**EXERCISE DESCRIPTION**
Could you reproduce, from the records below, everything from the line with "S 4.651 1.035 7.967" down to the line with "S 4.651 0.993 15.251", keeping both of those lines and changing nothing?

**DATA PROVIDED**
Relaxed structures: Pd3S

Films of Pd3S with (100) faces were cut to different thicknesses. Each has the bulk's composition, and bare surfaces. The in-plane lattice was held at the bulk's, and all atoms relaxed.

The (100) surface of Pd3S (Cmcm), 3.7 Å film, relaxed in r2SCAN:
8
Lattice="6.4097 0 0 0 5.3523 0 0 0 15.8581" pbc="T T F"
Pd 1.602 0.725 6.577
Pd 4.807 4.627 6.577
S 4.807 1.062 7.929
Pd 0 2.676 7.929
Pd 3.205 2.676 7.929
S 1.602 4.29 7.929
Pd 1.602 0.725 9.281
Pd 4.807 4.627 9.281

The (100) surface of Pd3S (Cmcm), 3.7 Å film, relaxed in PBEsol:
8
Lattice="6.2014 0 0 0 5.3402 0 0 0 15.8581" pbc="T T F"
Pd 1.55 0.713 6.581
Pd 4.651 4.627 6.581
S 4.651 1.038 7.929
Pd 0 2.67 7.929
Pd 3.101 2.67 7.929
S 1.55 4.303 7.929
Pd 1.55 0.713 9.277
Pd 4.651 4.627 9.277

The (100) surface of Pd3S (Cmcm), 7.3 Å film, relaxed in r2SCAN:
16
Lattice="6.4097 0 0 0 5.3523 0 0 0 19.519" pbc="T T F"
Pd 1.602 0.761 6.645
Pd 4.807 4.591 6.645
Pd 0 2.676 7.829
Pd 3.205 2.676 7.829
S 4.807 1.061 7.942
S 1.602 4.291 7.942
Pd 1.602 0.826 9.377
Pd 4.807 4.526 9.377
Pd 4.807 1.85 10.142
Pd 1.602 3.502 10.142
S 1.602 1.615 11.577
S 4.807 3.737 11.577
Pd 0 0 11.69
Pd 3.205 0 11.69
Pd 4.807 1.915 12.874
Pd 1.602 3.437 12.874

The (100) surface of Pd3S (Cmcm), 7.3 Å film, relaxed in PBEsol:
16
Lattice="6.2014 0 0 0 5.3402 0 0 0 19.519" pbc="T T F"
Pd 1.55 0.733 6.644
Pd 4.651 4.608 6.644
Pd 0 2.67 7.826
Pd 3.101 2.67 7.826
S 4.651 1.032 7.962
S 1.55 4.308 7.962
Pd 1.55 0.84 9.38
Pd 4.651 4.501 9.38
Pd 4.651 1.831 10.139
Pd 1.55 3.51 10.139
S 1.55 1.638 11.557
S 4.651 3.702 11.557
Pd 0 0 11.693
Pd 3.101 0 11.693
Pd 4.651 1.938 12.875
Pd 1.55 3.403 12.875

The (100) surface of Pd3S (Cmcm), 11.0 Å film, relaxed in r2SCAN:
24
Lattice="6.4097 0 0 0 5.3523 0 0 0 23.1799" pbc="T T F"
Pd 1.602 0.746 6.624
Pd 4.807 4.606 6.624
Pd 0 2.676 7.8
Pd 3.205 2.676 7.8
S 4.807 1.065 7.941
S 1.602 4.288 7.941
Pd 1.602 0.84 9.353
Pd 4.807 4.512 9.353
Pd 4.807 1.866 10.141
Pd 1.602 3.487 10.141
Pd 0 0 11.59
Pd 3.205 0 11.59
S 1.602 1.656 11.59
S 4.807 3.696 11.59
Pd 4.807 1.866 13.039
Pd 1.602 3.487 13.039
Pd 1.602 0.84 13.827
Pd 4.807 4.512 13.827
S 4.807 1.065 15.239
S 1.602 4.288 15.239
Pd 0 2.676 15.38
Pd 3.205 2.676 15.38
Pd 1.602 0.746 16.556
Pd 4.807 4.606 16.556

The (100) surface of Pd3S (Cmcm), 11.0 Å film, relaxed in PBEsol:
24
Lattice="6.2014 0 0 0 5.3402 0 0 0 23.1799" pbc="T T F"
Pd 1.55 0.722 6.637
Pd 4.651 4.618 6.637
Pd 0 2.67 7.81
Pd 3.101 2.67 7.81
S 4.651 1.036 7.968
S 1.55 4.304 7.968
Pd 1.55 0.849 9.366
Pd 4.651 4.492 9.366
Pd 4.651 1.854 10.143
Pd 1.55 3.486 10.143
Pd 0 0 11.59
Pd 3.101 0 11.59
S 1.55 1.68 11.59
S 4.651 3.661 11.59
Pd 4.651 1.854 13.037
Pd 1.55 3.486 13.037
Pd 1.55 0.849 13.814
Pd 4.651 4.492 13.814
S 4.651 1.036 15.212
S 1.55 4.304 15.212
Pd 0 2.67 15.37
Pd 3.101 2.67 15.37
Pd 1.55 0.722 16.543
Pd 4.651 4.618 16.543

The (100) surface of Pd3S (Cmcm), 14.6 Å film, relaxed in r2SCAN:
32
Lattice="6.4097 0 0 0 5.3523 0 0 0 26.8408" pbc="T T F"
Pd 1.602 0.747 6.615
Pd 4.807 4.605 6.615
Pd 0 2.676 7.802
Pd 3.205 2.676 7.802
S 4.807 1.064 7.932
S 1.602 4.289 7.932
Pd 1.602 0.84 9.34
Pd 4.807 4.512 9.34
Pd 4.807 1.863 10.13
Pd 1.602 3.489 10.13
Pd 0 0 11.577
Pd 3.205 0 11.577
S 1.602 1.652 11.581
S 4.807 3.7 11.581
Pd 4.807 1.849 13.009
Pd 1.602 3.503 13.009
Pd 1.602 0.827 13.832
Pd 4.807 4.525 13.832
S 4.807 1.024 15.26
Pd 0 2.676 15.264
Pd 3.205 2.676 15.264
S 1.602 4.328 15.26
Pd 1.602 0.813 16.711
Pd 4.807 4.539 16.711
Pd 4.807 1.836 17.501
Pd 1.602 3.516 17.501
S 1.602 1.612 18.909
S 4.807 3.74 18.909
Pd 0 0 19.039
Pd 3.205 0 19.039
Pd 4.807 1.929 20.226
Pd 1.602 3.423 20.226

The (100) surface of Pd3S (Cmcm), 14.6 Å film, relaxed in PBEsol:
32
Lattice="6.2014 0 0 0 5.3402 0 0 0 26.8408" pbc="T T F"
Pd 1.55 0.724 6.637
Pd 4.651 4.616 6.637
Pd 0 2.67 7.818
Pd 3.101 2.67 7.818
S 4.651 1.035 7.967
S 1.55 4.305 7.967
Pd 1.55 0.85 9.362
Pd 4.651 4.49 9.362
Pd 4.651 1.85 10.14
Pd 1.55 3.49 10.14
Pd 0 0 11.585
Pd 3.101 0 11.585
S 1.55 1.677 11.59
S 4.651 3.664 11.59
Pd 4.651 1.843 13.017
Pd 1.55 3.498 13.017
Pd 1.55 0.828 13.824
Pd 4.651 4.513 13.824
S 4.651 0.993 15.251
Pd 0 2.67 15.255
Pd 3.101 2.67 15.255
S 1.55 4.347 15.251
Pd 1.55 0.82 16.701
Pd 4.651 4.521 16.701
Pd 4.651 1.82 17.478
Pd 1.55 3.52 17.478
S 1.55 1.635 18.874
S 4.651 3.705 18.874
Pd 0 0 19.023
Pd 3.101 0 19.023
Pd 4.651 1.946 20.204
Pd 1.55 3.394 20.204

**FINISHED TASK**
S 4.651 1.035 7.967
S 1.55 4.305 7.967
Pd 1.55 0.85 9.362
Pd 4.651 4.49 9.362
Pd 4.651 1.85 10.14
Pd 1.55 3.49 10.14
Pd 0 0 11.585
Pd 3.101 0 11.585
S 1.55 1.677 11.59
S 4.651 3.664 11.59
Pd 4.651 1.843 13.017
Pd 1.55 3.498 13.017
Pd 1.55 0.828 13.824
Pd 4.651 4.513 13.824
S 4.651 0.993 15.251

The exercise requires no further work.